● **Your goal**:
For each line of the listing that includes the word "biaxial", show the whole line.

● **Records provided**:
-----

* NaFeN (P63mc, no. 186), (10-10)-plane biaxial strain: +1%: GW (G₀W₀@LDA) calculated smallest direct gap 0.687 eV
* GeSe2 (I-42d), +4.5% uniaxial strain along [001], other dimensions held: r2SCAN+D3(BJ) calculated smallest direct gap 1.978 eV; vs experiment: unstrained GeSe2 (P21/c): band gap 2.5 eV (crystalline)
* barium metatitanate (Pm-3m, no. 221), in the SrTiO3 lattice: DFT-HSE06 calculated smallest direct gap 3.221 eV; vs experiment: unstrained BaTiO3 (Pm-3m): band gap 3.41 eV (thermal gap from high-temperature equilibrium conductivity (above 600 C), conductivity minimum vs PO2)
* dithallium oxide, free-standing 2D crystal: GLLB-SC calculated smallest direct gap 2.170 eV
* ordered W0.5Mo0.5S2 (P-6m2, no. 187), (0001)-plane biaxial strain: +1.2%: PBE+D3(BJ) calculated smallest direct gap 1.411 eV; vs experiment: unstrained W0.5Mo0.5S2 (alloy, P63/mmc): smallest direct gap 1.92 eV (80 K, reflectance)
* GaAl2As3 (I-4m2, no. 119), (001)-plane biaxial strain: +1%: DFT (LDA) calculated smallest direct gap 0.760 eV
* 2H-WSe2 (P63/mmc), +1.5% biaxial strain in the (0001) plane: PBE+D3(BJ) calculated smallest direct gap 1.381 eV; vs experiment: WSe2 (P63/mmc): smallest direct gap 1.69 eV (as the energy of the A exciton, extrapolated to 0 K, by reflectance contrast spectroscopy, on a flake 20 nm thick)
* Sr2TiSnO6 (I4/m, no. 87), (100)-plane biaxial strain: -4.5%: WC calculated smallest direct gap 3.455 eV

-----

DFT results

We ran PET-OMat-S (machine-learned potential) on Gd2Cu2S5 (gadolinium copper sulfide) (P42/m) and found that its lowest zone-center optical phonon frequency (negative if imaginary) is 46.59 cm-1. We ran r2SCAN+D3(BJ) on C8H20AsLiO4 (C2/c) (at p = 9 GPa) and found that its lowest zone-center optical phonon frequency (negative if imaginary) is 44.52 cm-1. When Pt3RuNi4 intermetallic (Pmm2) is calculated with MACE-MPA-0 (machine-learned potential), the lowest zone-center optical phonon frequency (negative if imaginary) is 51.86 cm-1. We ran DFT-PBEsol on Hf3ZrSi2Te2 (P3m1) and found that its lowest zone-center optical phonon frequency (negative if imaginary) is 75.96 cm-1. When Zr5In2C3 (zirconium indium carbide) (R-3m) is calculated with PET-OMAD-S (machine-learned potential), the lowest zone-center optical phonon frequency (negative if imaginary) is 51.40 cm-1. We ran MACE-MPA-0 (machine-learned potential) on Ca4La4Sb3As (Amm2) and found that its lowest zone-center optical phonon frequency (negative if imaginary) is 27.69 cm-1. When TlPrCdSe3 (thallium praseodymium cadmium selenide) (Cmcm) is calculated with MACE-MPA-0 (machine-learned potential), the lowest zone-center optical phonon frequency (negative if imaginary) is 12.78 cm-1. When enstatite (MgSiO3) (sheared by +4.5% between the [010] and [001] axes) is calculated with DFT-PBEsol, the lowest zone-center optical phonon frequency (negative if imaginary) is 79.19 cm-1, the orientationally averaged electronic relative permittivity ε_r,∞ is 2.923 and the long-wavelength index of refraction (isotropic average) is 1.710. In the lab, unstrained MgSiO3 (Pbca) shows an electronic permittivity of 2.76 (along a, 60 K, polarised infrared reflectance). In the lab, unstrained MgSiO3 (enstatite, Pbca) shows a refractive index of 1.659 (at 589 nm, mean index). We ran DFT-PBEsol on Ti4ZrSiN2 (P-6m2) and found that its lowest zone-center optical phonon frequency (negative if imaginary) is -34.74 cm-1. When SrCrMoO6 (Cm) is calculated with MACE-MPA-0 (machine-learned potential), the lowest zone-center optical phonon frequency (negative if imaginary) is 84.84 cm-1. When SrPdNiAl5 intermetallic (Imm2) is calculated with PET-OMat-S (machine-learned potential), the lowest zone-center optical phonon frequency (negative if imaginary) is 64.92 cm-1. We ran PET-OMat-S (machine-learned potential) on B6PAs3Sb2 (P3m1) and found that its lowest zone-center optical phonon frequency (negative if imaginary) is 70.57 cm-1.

-----

● **Task result**:
* NaFeN (P63mc, no. 186), (10-10)-plane biaxial strain: +1%: GW (G₀W₀@LDA) calculated smallest direct gap 0.687 eV
* ordered W0.5Mo0.5S2 (P-6m2, no. 187), (0001)-plane biaxial strain: +1.2%: PBE+D3(BJ) calculated smallest direct gap 1.411 eV; vs experiment: unstrained W0.5Mo0.5S2 (alloy, P63/mmc): smallest direct gap 1.92 eV (80 K, reflectance)
* GaAl2As3 (I-4m2, no. 119), (001)-plane biaxial strain: +1%: DFT (LDA) calculated smallest direct gap 0.760 eV
* 2H-WSe2 (P63/mmc), +1.5% biaxial strain in the (0001) plane: PBE+D3(BJ) calculated smallest direct gap 1.381 eV; vs experiment: WSe2 (P63/mmc): smallest direct gap 1.69 eV (as the energy of the A exciton, extrapolated to 0 K, by reflectance contrast spectroscopy, on a flake 20 nm thick)
* Sr2TiSnO6 (I4/m, no. 87), (100)-plane biaxial strain: -4.5%: WC calculated smallest direct gap 3.455 eV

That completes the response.